We show the standard basis of transformer hidden states already provides a training-free, architecture-general feature basis. Individual dimensions encode semantic content via their signs (+/-1) and confidence via their magnitudes, acting as independent binary registers; a feature is a subset of dimensions with a consistent sign pattern, read by counting sign agreements with no learned rotation. We validate this Bag of Dims framework across seven models spanning language (Qwen 3.5-4B, Gemma 3-4B, Mistral 7B, Qwen3-32B), vision (DINOv2, ViT-Base), and audio (AST). Signs alone carry predictive content: unit-magnitude sign patterns preserve 60-93% top-5 next-token accuracy through the LM head, and decoder-free Hamming scoring reaches 80-90% top-4096. From a single-token cache (one forward pass per token, no context, no labels), we detect 175 categories at AUC 0.97-0.99 by sign agreement; a trained probe adds only +0.018 AUC and converges to axis-aligned weights. These features are causally operative: they survive the K/V attention projections, trace to the FFN neuron coalitions that write them (random-weight controls never reproduce this), and flipping a feature's signs during the live forward pass suppresses its concept across four language models, magnitude-matched and concept-specific. Dimensions stay independent throughout (pairwise mutual information below 0.006 bits).

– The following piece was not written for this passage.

DFT results

1. AuCu<sub>5</sub>Sn<sub>6</sub> [C2/m], -1.5% (010) biaxial strain: PBE density of states within about 0.4 eV of the Fermi energy 0.383 states/eV per atom, energy difference ΔE with respect to the unstrained lattice 3.854 meV per atom, mean in-plane stress σ<sub>∥</sub> (positive = tensile) -1.924 GPa
2. K<sub>2</sub>SnF<sub>4</sub> [I4/mmm]: MACE-MPA-0 (machine-learned potential) min. optical phonon freq. at Γ (imag. as negative) -159.7 1/cm
3. TaW<sub>3</sub>C<sub>2</sub> [P6<sub>3</sub>/mmc], -2.25% (10-10) biaxial strain: PBE density of states within about 0.4 eV of the Fermi energy 0.668 states/eV per atom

The structure is not specific to language: the same per-dimension signs appear in self-supervised vision (DINOv2, 9/12 ImageNet superclasses), supervised vision (ViT-Base, 11/12), and audio (AST, 50/50 ESC-50 categories), so it reflects transformer training in general, not the language-modeling objective. The standard basis already suffices for feature reading at one forward pass, no optimization, no GPU-days. The open problem shifts from finding the right rotation to cataloging what each dimension encodes.